The sulfur redox kinetics critically matters to superior lithium-sulfur (Li-S) batteries, for which single atom catalysts (SACs) take effect on promoting Li₂ S redox process and mitigating the shuttle behavior of lithium polysulfide (LiPs). However, conventional trial-and-error strategy significantly slows down the development of SACs in Li-S batteries. Here, the Li₂ S oxidation processes over MN₄ @G catalysts are fully explored and energy barrier of Li₂ S decomposition (E_b ) is identified to correlate strongly with three parameters of energy difference between initial and final states of Li₂ S decomposition, reaction energy of Li₂ S oxidation and LiS bond strength.
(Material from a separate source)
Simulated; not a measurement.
{"formula": "GaSi3C3N", "space_group": "Pm", "property": "Seebeck coefficient against doping and temperature", "of": {"carriers": "holes"}, "method": {"name": "Boltzmann equation at a constant relaxation time, on HSE06's bands with spin–orbit coupling, as our own script fitted them to its levels and r²SCAN's", "program": "The DFT code and BoltzTraP2 26.3.1", "known_error": "In our only tests with gaps over 1 eV in r²SCAN, on three oxides and TiCoSb, whose gaps reach 2.2 eV, it fell short of all 14 measured coefficients, typically by a third."}, "notes": ["BoltzTraP2 interpolated the bands from 479 k-points that symmetry leaves distinct, and misses further points near the edges by about 1 meV.", "Each mass is that of one parabolic band with as many holes and the same conductivity or Seebeck coefficient.", "The values without an axis are for grains of all orientations side by side. In so low a symmetry the axes are the conductivity's principal ones, which are found anew at each doping and temperature.", "While one sign of carrier conducts, the coefficient depends on how the relaxation time changes with energy, and not on its length. The second set of values has scattering in proportion to the density of states, which in doped crystals missed measurements by more, nearly always falling short, and sometimes had the wrong sign.", "Doping only moves the Fermi level in the static crystal's bands, which is crude at 10²¹ per cm³. Phonon drag and polarons are left out, and whether the crystal can be so doped or so heated isn't calculated.", "The remaining notes are on the crystal's structure and ground state.", "The gap in r²SCAN is typically 20 to 30% too narrow, by our tests."], "values": {"net_doping_per_cm3": [1e+18, 1e+19, 1e+20, 1e+21], "seebeck_coefficient_microvolt_per_K": {"300 K": [488, 294, 129, 53], "600 K": [610, 413, 231, 105], "900 K": [690, 493, 303, 150]}, "seebeck_coefficient_with_scattering_by_density_of_states_microvolt_per_K": {"300 K": [425, 232, 70, 20], "600 K": [525, 328, 147, 44], "900 K": [592, 395, 206, 72]}, "seebeck_coefficient_by_axis_microvolt_per_K": {"best conducting": {"300 K": [475, 279, 110, 46], "600 K": [582, 386, 204, 92], "900 K": [662, 464, 276, 135]}, "second": {"300 K": [508, 314, 149, 62], "600 K": [637, 440, 255, 120], "900 K": [717, 520, 327, 164]}, "third": {"300 K": [526, 332, 170, 55], "600 K": [654, 457, 268, 108], "900 K": [720, 522, 327, 155]}}, "conductivity_over_relaxation_time_1e18_per_ohm_m_s": {"300 K": [0.035, 0.34, 3.0, 24], "600 K": [0.029, 0.29, 2.8, 24], "900 K": [0.026, 0.26, 2.6, 24]}, "conductivity_over_relaxation_time_by_axis_1e18_per_ohm_m_s": {"best conducting": {"300 K": [0.07, 0.68, 5.5, 31], "600 K": [0.049, 0.49, 4.4, 30], "900 K": [0.039, 0.39, 3.7, 29]}, "second": {"300 K": [0.02, 0.2, 2.0, 22], "600 K": [0.021, 0.21, 2.1, 22], "900 K": [0.021, 0.21, 2.1, 22]}, "third": {"300 K": [0.014, 0.15, 1.6, 21], "600 K": [0.017, 0.17, 1.8, 20], "900 K": [0.019, 0.19, 1.9, 20]}}, "fermi_level_below_the_valence_band_top_eV": {"300 K": [-0.08, -0.02, 0.06, 0.25], "600 K": [-0.23, -0.11, 0.02, 0.24], "900 K": [-0.41, -0.23, -0.04, 0.21]}, "conductivity_mass_in_electron_masses": {"300 K": [0.81, 0.82, 0.93, 1.2], "600 K": [0.97, 0.97, 1.0, 1.2], "900 K": [1.1, 1.1, 1.1, 1.2]}, "seebeck_mass_in_electron_masses": {"300 K": [0.96, 0.97, 1.1, 1.8], "600 K": [1.2, 1.2, 1.3, 1.9], "900 K": [1.5, 1.5, 1.6, 2.0]}, "highest_power_factor_over_relaxation_time_1e10_W_per_m_K2_s": {"300 K": 6.9, "600 K": 27, "900 K": 53}, "doping_at_that_power_factor_per_cm3": {"300 K": 1e+21, "600 K": 1e+21, "900 K": 1e+21}, "seebeck_coefficient_at_that_power_factor_microvolt_per_K": {"300 K": 53, "600 K": 105, "900 K": 150}, "with_a_coefficient_of_at_least_100_microvolt_per_K": {"highest_power_factor_over_relaxation_time_1e10_W_per_m_K2_s": {"300 K": 5.6}, "doping_at_that_power_factor_per_cm3": {"300 K": 2e+20}, "seebeck_coefficient_at_that_power_factor_microvolt_per_K": {"300 K": 100}}, "gap_of_these_bands_eV": 3.6}, "structure": {"cell": {"a": 5.072, "b": 3.092, "c": 5.364, "beta": 90.24}, "sites": [["Ga", "1a", 0, 0, 0], ["Si", "1a", 0.4933, 0, 0.6675], ["Si", "1b", 0.5005, 0.5, 0.1738], ["Si", "1b", 0.9893, 0.5, 0.5014], ["C", "1a", 0.3956, 0, 0.0061], ["C", "1a", 0.8629, 0, 0.652], ["C", "1b", 0.3637, 0.5, 0.5009], ["N", "1b", 0.8582, 0.5, 0.1903]], "relaxed_in": "r²SCAN", "starting_structure": "a calculated one from the Alexandria database"}, "ground_state": {"method": "r²SCAN", "program": "dft", "energy_above_hull_meV_per_atom": 43, "magnetic_order": "none"}, "notes_on_the_results": {"notes": ["The bands are r²SCAN's, corrected by a fit to HSE06's own levels at 73 k-points. Near the edges the fit misses a point that is left out of it by about 1 meV, on average.", "The bands have a gap of 3.60 eV, against a gap of 3.03 eV in r²SCAN with spin–orbit coupling.", "Within 0.3 eV of their top, the valence bands have maxima at Γ (one valley), at Γ (one valley, 0.12 eV lower) and at Γ (one valley, 0.29 eV lower).", "The highest power factor is sought among the dopings of 10¹⁷ to 10²¹ per cm³ that give the coefficient the carriers' own sign, and leave the Fermi level within 0.5 eV of the gap. At 300, 600 and 900 K it is still rising at one of those limits. At 300 K its coefficient is under 100 μV/K in size, so the carriers' own conduction of heat would leave a poor thermoelectric."]}, "run_times": {"this_property": ["r²SCAN+SOC single point with band energies, 4 runs (8 atoms, 108 k-points): from 9 s (bands at 25 k-points) to 19 s (bands at 213 k-points) on 16 vCPUs (AMD EPYC), summing to 54 s.", "r²SCAN+SOC single point with band energies (8 atoms, 108 k-points, bands at 8 k-points): 12 s on 4 vCPUs (AMD EPYC).", "Gaussian-process model of a hybrid's correction to the bands, 3 runs: 2 s each on 4 vCPUs (AMD EPYC), summing to 6 s.", "HSE06+SOC single point with band energies, 2 runs (8 atoms, 72 k-points, light settings): 31 s (bands at 20 k-points) and 40 s (bands at 28 k-points) on 16 vCPUs (AMD EPYC).", "BoltzTraP2, band interpolation and Boltzmann transport (8 atoms, 14 bands, 479 irreducible k-points): 14 s on 4 vCPUs (AMD EPYC).", "BoltzTraP2, band interpolation and search for valleys (8 atoms, 14 bands, 479 irreducible k-points): 8 s on 4 vCPUs (AMD EPYC).", "Together these used 36 vCPU-minutes."]}}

These three parameters can serve as efficient descriptors by which two excellent SACs of MoN₄ @G and WN₄ @G are screened which give rise to E_b values of 0.58 and 0.55 eV, respectively, outperforming other analogues in adsorbing LiPs and accelerating the redox kinetics of Li₂ S. This method can be extended to a wider range of SACs by coupling MN₄ moiety with heterostructures and heteroatoms beyond N where WN₄ @G/TiS₂ heterointerface is predicted to exhibit enhanced catalytic performance for Li₂ S decomposition with E_b of 0.40 eV. This work will help accelerate the process of designing a wider range of efficient catalysts in Li-S batteries and even beyond, e.g. alkali-ion-Chalcogen batteries.